S17 RDM Workshop: Data Preservation: The Legacy of your Research Data

Powerpoint Presentation used during Workshop – June 14, 2017

This workshop was a continuation of the 1st RDM workshop where we concentrated on creating new datasets with variable names that matched Best Practices for reading your data in a Statistical analysis package.  This workshop looks at how do you handle data that has been passed on to you from another individual, and all the challenges that accompany “inheriting” or acquiring data.

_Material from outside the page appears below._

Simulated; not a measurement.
{"formula": "GaV3O8", "space_group": "Cm", "property": "infrared spectrum", "method": {"name": "PBEsol+U (U = 2.4 eV on V), from the harmonic vibrations at Γ and the Born charges", "program": "dft", "known_error": "In our tests of r²SCAN on 200 measured infrared and Raman lines of 41 crystals, half of the frequencies were within 1.6% and nine in ten within 7%, soft ones worst, but no intensity was compared with a measurement; none of those tests was in PBEsol+U."}, "notes": ["By symmetry, the optical modes are 22A′ + 11A″, seen in both Raman and infrared spectra.", "The remaining notes are on the crystal's structure and ground state.", "r²SCAN+U can choose the wrong magnetic order, or give one to a crystal that really has none.", "A U can give moments to a compound with one d electron that really has none, as it does the metal SrVO₃, and VO₂, whose ions really pair."], "caution": "Some of these results are doubtful; see the notes after them.", "values": {"infrared_active_lines": 33, "strongest_line_cm-1": null, "as_calculated_for_the_unstable_structure": {"strongest_line_cm-1": 520, "its_intensity_km_per_mol": 2084, "total_intensity_km_per_mol": 15327, "highest_polar_longitudinal_frequency_cm-1": 969, "lines": [{"frequency_cm-1": -45, "symmetry": "A″ (∥ b)", "relative_intensity": 75, "raman_active": true, "kinetic_energy": "V 90%", "motion": "stretches V–O"}, {"frequency_cm-1": 213, "symmetry": "A′ (⊥ b)", "relative_intensity": 32, "raman_active": true, "kinetic_energy": "O 49%, V 26%, Ga 25%"}, {"frequency_cm-1": 255, "symmetry": "A″ (∥ b)", "relative_intensity": 47, "raman_active": true, "kinetic_energy": "O 83%"}, {"frequency_cm-1": 396, "symmetry": "A′ (⊥ b)", "relative_intensity": 33, "raman_active": true, "kinetic_energy": "O 59%, V 38%"}, {"frequency_cm-1": 439, "symmetry": "A″ (∥ b)", "relative_intensity": 78, "raman_active": true, "kinetic_energy": "O 94%", "motion": "stretches V–O"}, {"frequency_cm-1": 475, "symmetry": "A′ (⊥ b)", "relative_intensity": 30, "raman_active": true, "kinetic_energy": "O 77%, V 23%"}, {"frequency_cm-1": 495, "symmetry": "A′ (⊥ b)", "relative_intensity": 64, "raman_active": true, "kinetic_energy": "O 75%, V 23%", "motion": "stretches V–O"}, {"frequency_cm-1": 520, "symmetry": "A″ (∥ b)", "relative_intensity": 100, "raman_active": true, "kinetic_energy": "O 82%, V 18%", "motion": "stretches V–O"}, {"frequency_cm-1": 789, "symmetry": "A′ (⊥ b)", "relative_intensity": 50, "raman_active": true, "kinetic_energy": "O 75%, V 25%", "motion": "stretches V–O"}, {"frequency_cm-1": 932, "symmetry": "A′ (⊥ b)", "relative_intensity": 49, "raman_active": true, "kinetic_energy": "O 84%, V 16%", "motion": "stretches V–O"}], "all_absorbing_lines_cm-1": [-45, 140, 153, 155, 167, 213, 214, 235, 240, 255, 280, 288, 303, 309, 310, 338, 353, 385, 396, 420, 439, 456, 472, 475, 495, 510, 520, 643, 659, 699, 789, 817, 932], "their_relative_intensities": [75, 3, 2, 4, 0, 32, 1, 19, 3, 47, 3, 7, 4, 15, 22, 19, 4, 11, 33, 0, 78, 29, 6, 30, 64, 0, 100, 4, 1, 1, 50, 19, 49]}}, "structure": {"cell": {"a": 11.843, "b": 3.723, "c": 6.476, "beta": 106.94}, "sites": [["Ga", "2a", 0, 0, 0], ["V", "2a", 0.0915, 0, 0.5697], ["V", "2a", 0.3017, 0, 0.0346], ["V", "2a", 0.3971, 0, 0.6141], ["O", "2a", 0.0618, 0, 0.3034], ["O", "2a", 0.1511, 0, 0.9446], ["O", "2a", 0.2567, 0, 0.6487], ["O", "2a", 0.3378, 0, 0.3016], ["O", "2a", 0.4578, 0, 0.9492], ["O", "2a", 0.563, 0, 0.612], ["O", "2a", 0.8309, 0, 1.0017], ["O", "2a", 0.9412, 0, 0.6532]], "relaxed_in": "r²SCAN+U (U = 1 eV on V)", "starting_structure": "a calculated one from the Alexandria database"}, "ground_state": {"method": "r²SCAN+U", "program": "dft", "energy_above_hull_meV_per_atom": 29, "magnetic_order": "ferromagnetic", "kind_of_order_is_decided_in_this_method": false}, "notes_on_the_results": {"notes": ["For one entry of the Born tensor of the site O3, PBEsol+U, on its own structure, gives −0.35 e and HSE06 gives −3.61 e. So large a difference is rare in our runs, and either calculation's Born charges may be far off, as may any figure that rests on them.", "Perturbation theory here doesn't take r²SCAN+U with spin, so the crystal was relaxed again in PBEsol+U, with a U of 2.4 eV on V. These results are for that crystal, and the structure that is given is the one from which it began. The new cell is 0.3% smaller, and its gap on the k-mesh is 0.65 eV.", "No line or strength counts as a value, since the structure is unstable.", "The Born charges, as means over directions and each element's atoms, are 3.86 for Ga, 4.66 for V and −2.23 for O.", "An imaginary frequency means that in PBEsol+U the crystal would distort along that vibration. Moving the atoms along the vibration at 45i cm⁻¹ would lower the space group to P1.", "The lines are at their harmonic, transverse frequencies, and a negative one is imaginary. Stability away from Γ wasn't calculated. Only some are described one by one, mostly the strongest. Intensities are areas, averaged over directions and for a mole of the formula as it's written. A relative one has the largest as 100. Brackets give the direction of the field that is absorbed. Only the main shares of the kinetic energy are given. A line with no motion named may still stretch bonds.", "The remaining notes are on the crystal's structure and ground state.", "Another structure of this formula, one from Alexandria in space group Cm too, with much the same sites, lies 5 meV per atom below the crystal.", "The magnetic order is undecided, since the lowest states are too close to rank with confidence."]}, "run_times": {"this_property": ["PBEsol+U single point, 5 runs (12 atoms, spin-polarised): from 10 s (36 k-points, light settings) to 95 s (288 k-points) on 4 vCPUs (Intel Xeon), summing to 3.4 min.", "PBEsol+U search for the lowest filling of the orbitals, 2 runs (12 atoms, 30 k-points, spin-polarised, light settings): 18 to 54 s each on 4 vCPUs (Intel Xeon).", "PBEsol+U relaxation (12 atoms, 144 k-points, spin-polarised, 10 steps): 2.5 min on 16 vCPUs (Intel Xeon).", "PBEsol+U single point with band energies, 3 runs (12 atoms, 288 k-points, spin-polarised): from 23 s (bands at 11 k-points) to 35 s (bands at 239 k-points) on 16 vCPUs, summing to 87 s.", "PBEsol+U DFPT Γ-point phonons, permittivity and Born charges with their ground state (12 atoms, 288 k-points, 288-point k-mesh for the field's response in a reduced basis, spin-polarised): 49 min on 16 vCPUs (AMD EPYC).", "Together these used 14 vCPU-hours."]}}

There were 2 exercises in this workshop.  The first exercise, you were provided a small dataset and a number of variables and titles for each.  You were asked to determine what types of questions you would need answered before you were able to work with this dataset effectively.  Below are links to the 4 datasets along with a sample of questions that you may need to ask.

Exercise1_Group1

Exercise1_Group2

Exercise1_Group3

Exercise1_Group4

The second exercise that was conducted in this workshop, was one where you were provided with one of two directories that held a number of files.  You were asked to review the directory structure and the file naming conventions, and provide a new one that was consistent with the recommended Best Practices presented in the workshop.  Below are links to proposed answer keys to both directories.

Group1_folder_directory_answersheet

Group2_folder_directory_answersheet

To reiterate that the primary goal of these workshops, is that you take all the recommended Best Practices presented and implement them with your own data

S17 RDM Workshop: Best Practices for entering your Research Data using Excel

Powerpoint Used during the 20170607 workshop

Commonly Used Statistical Packages

For the purposes of this workshop, the following statistical packages were reviewed:

  • SAS
  • SPSS
  • Stata
  • R
  • Matlab

It is recognized that there are many more available and used in the OAC community.  If you have questions regarding other packages not included here, please email oacstats@uoguelph.ca .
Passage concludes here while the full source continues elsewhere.